Use the letter about the Melungeons below to answer these questions.
(a) What was the name of the blacksmith at Rheas Springs?
(b) What did the writer buy from a Melungeon woman?
(c) What did the writer's grandmother call the writer after a rude or uncivil act?

## [Exercise text]

◇ ◇ ◇

THE CHATTANOOGA TIMES
Wednesday March 5, 1941
Letters
Melungeons Recalled
Mrs. Amanda Wheelock tells of
Knowing Several of the Race
To the Editor of The
Chattanooga Times:
I have been very much
interested in the discussion of the Melungeons.” Several years
ago a number of these families lived around Rhea Springs and Spring
City: the blacksmith at Rheas Springs, Dock Graham, was a Melungeon.
These people attended the
white schools and intermarried with whites. I never heard of any
Negro intermarriage. These people were very dark, and had
straight hair and no Negro features. I bought vegetables and eggs
from a Melungeon woman. She was intelligent and of rather
pleasing personality. Her account of the history of her people
was that the were descended from Portuguese sailors who, fleeing from
an enemy. Left their boats and escaped into the mountains of North
Carolina. They married into a tribe of mountain Indians and
although these Portuguese sailors were a very dark race of people they
had no Negro blood.
In the lower end of the
county their right to attend the white schools was questioned. I
think Mr. Lewis Shepherd defended them and they won the suit, as proof
of Negro blood was not proved. When a little child, after
committing some rude or uncivil act, I was called by my grandmother “a
little Melungeon.” The pioneers had no liking for the Melungeons and
said they were descended from Portugese or Moorish pirates that were
pursued and their ships taken, the pirates escaping into the mountains
and mixing with the Indians. The Negroes did not like them
because, although dark in color, they held themselves distantly aloof
from any association. The Rhea county Melungeon were an orderly,
well behaved set of people and the tradition about their racial
rudeness I think was prejudiced and unfair. Their descendants
have lost their dark color through intermarriage with whites. I
notice several Melungeons names in the happenings here and in other
counties adjoining and I am sure many of these people do not know
of their Melungeons ancestry.

◇ ◇ ◇

## [Exercise data]
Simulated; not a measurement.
{"formula": "Ca3SbN", "space_group": "P6_3/mmc", "property": "orbital make-up of the electronic states", "method": {"name": "r²SCAN, with Löwdin's projections of the states", "program": "our DFT code", "known_error": "In our tests on 61 crystals, our DFT code and VASP agreed within 0.05 eV on a centre and 1 point on a share nine times in ten, but another choice of orbitals often changes a share by 10 to 60% of itself, and typically moves a centre by 0.1 eV, or by 0.3 for an early metal's d and 0.7 for a metal's p."}, "notes": ["Our DFT code projects the states on free atoms' orbitals, made orthogonal by Löwdin's method, and our own script averages over energy, so counts and shares are approximate.", "A shell's centre is the mean energy of the middle 80% of its filled states, over all its element's atoms, and its marks are the means around their 10% and 90% points. Its count includes its share of the bonds, so a formally empty shell has one too.", "What a shell has below the lowest energy that is counted, as in the 2s bands of N, O and F, is left out, so its count can be short.", "Energies are from the valence-band top, and states are counted down to −12 eV, or −17 for Sb 5s. A shell may have gaps between its marks, so its centre is a mean and needn't be a level. Weight in a distant band can pull a mark far out, and the centre too.", "The shares of the highest filled and the lowest empty state are means over any states that are degenerate with them. Those within 0.3 eV can differ, since a flatter band nearby can outweigh that state.", "The empty d shell of Ca is projected on for the shares, and not for the counts.", "The d shell of Ca is wide enough to take in part of the neighbours' states, so its weight in the filled states can be too high.", "These states are calculated without spin–orbit coupling, which would split Sb 5p."], "caution": "Some of these results are doubtful; see the notes after them.", "structure": {"cell": {"a": 6.84, "c": 5.949}, "sites": [["Ca", "6h", 0.8477, 0.6954, 0.25], ["Sb", "2c", "1/3", "2/3", 0.25], ["N", "2a", 0, 0, 0]], "relaxed_in": "r²SCAN", "starting_structure": "a calculated one from the Alexandria database"}, "values": {"filled_shells": {"Sb 5s": {"electrons_per_atom": 1.8, "centre_eV": -8.76, "lower_mark_eV": -9.0, "upper_mark_eV": -8.3}, "Sb 5p": {"electrons_per_atom": 4.9, "centre_eV": -1.9, "lower_mark_eV": -3.1, "upper_mark_eV": -1.2}, "N 2p": {"electrons_per_atom": 4.9, "centre_eV": -1.89, "lower_mark_eV": -2.9, "upper_mark_eV": -1.0}}, "shares_within_0.3_eV_of_the_valence_band_top_percent": {"N 2p": 58, "Sb 5p": 27, "Ca 3d": 12, "the rest": 3}, "shares_within_0.3_eV_of_the_conduction_band_bottom_percent": {"Ca 3d": 42, "N 2p": 3, "Sb 5p": 2, "Sb 5s": 1, "the rest": 52}, "shares_of_the_highest_filled_state_percent": {"N 2p": 59, "Sb 5p": 37, "Ca 3d": 2, "the rest": 2}, "shares_of_the_lowest_empty_state_percent": {"Ca 3d": 43, "the rest": 56}}, "ground_state": {"method": "r²SCAN", "program": "our DFT code", "energy_above_hull_meV_per_atom": 70, "magnetic_order": "none"}, "notes_on_the_results": {"notes": ["The rest of the states lies in shells that aren't named, such as most elements' outer s, or in no orbital, as between the atoms. At the conduction-band bottom it is so large that the named shells are a poor description. Most metals' empty p shells aren't projected on, so their neighbours' counts and shares take in part of that weight.", "The remaining notes are on the crystal's structure and ground state.", "The crystal lies 70 meV per atom above another structure of this formula, one from the Materials Project in space group Pm-3m.", "Without spin–orbit coupling, a narrow gap in r²SCAN of a compound of Sb, Te, Hg or Tl can be too wide as well as too narrow."]}, "run_times": {"this_property": ["Our DFT code, r²SCAN single point with density of states, 2 runs (10 atoms, 5×5×5 k-mesh, 10×10×10 k-mesh for the density of states): 11 to 14 s each on 16 vCPUs (AMD EPYC).", "Of these, the runs added for the analysis of the shells (methods run: r²SCAN) used 2.9 vCPU-minutes.", "Of these, the runs added for the analysis of the band edges (methods run: r²SCAN) used 3.7 vCPU-minutes.", "A calculation may also rest on runs that weren't added for it."]}}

◇ ◇ ◇

## [Answer below]
(a) Dock Graham
(b) Vegetables and eggs
(c) "a little Melungeon"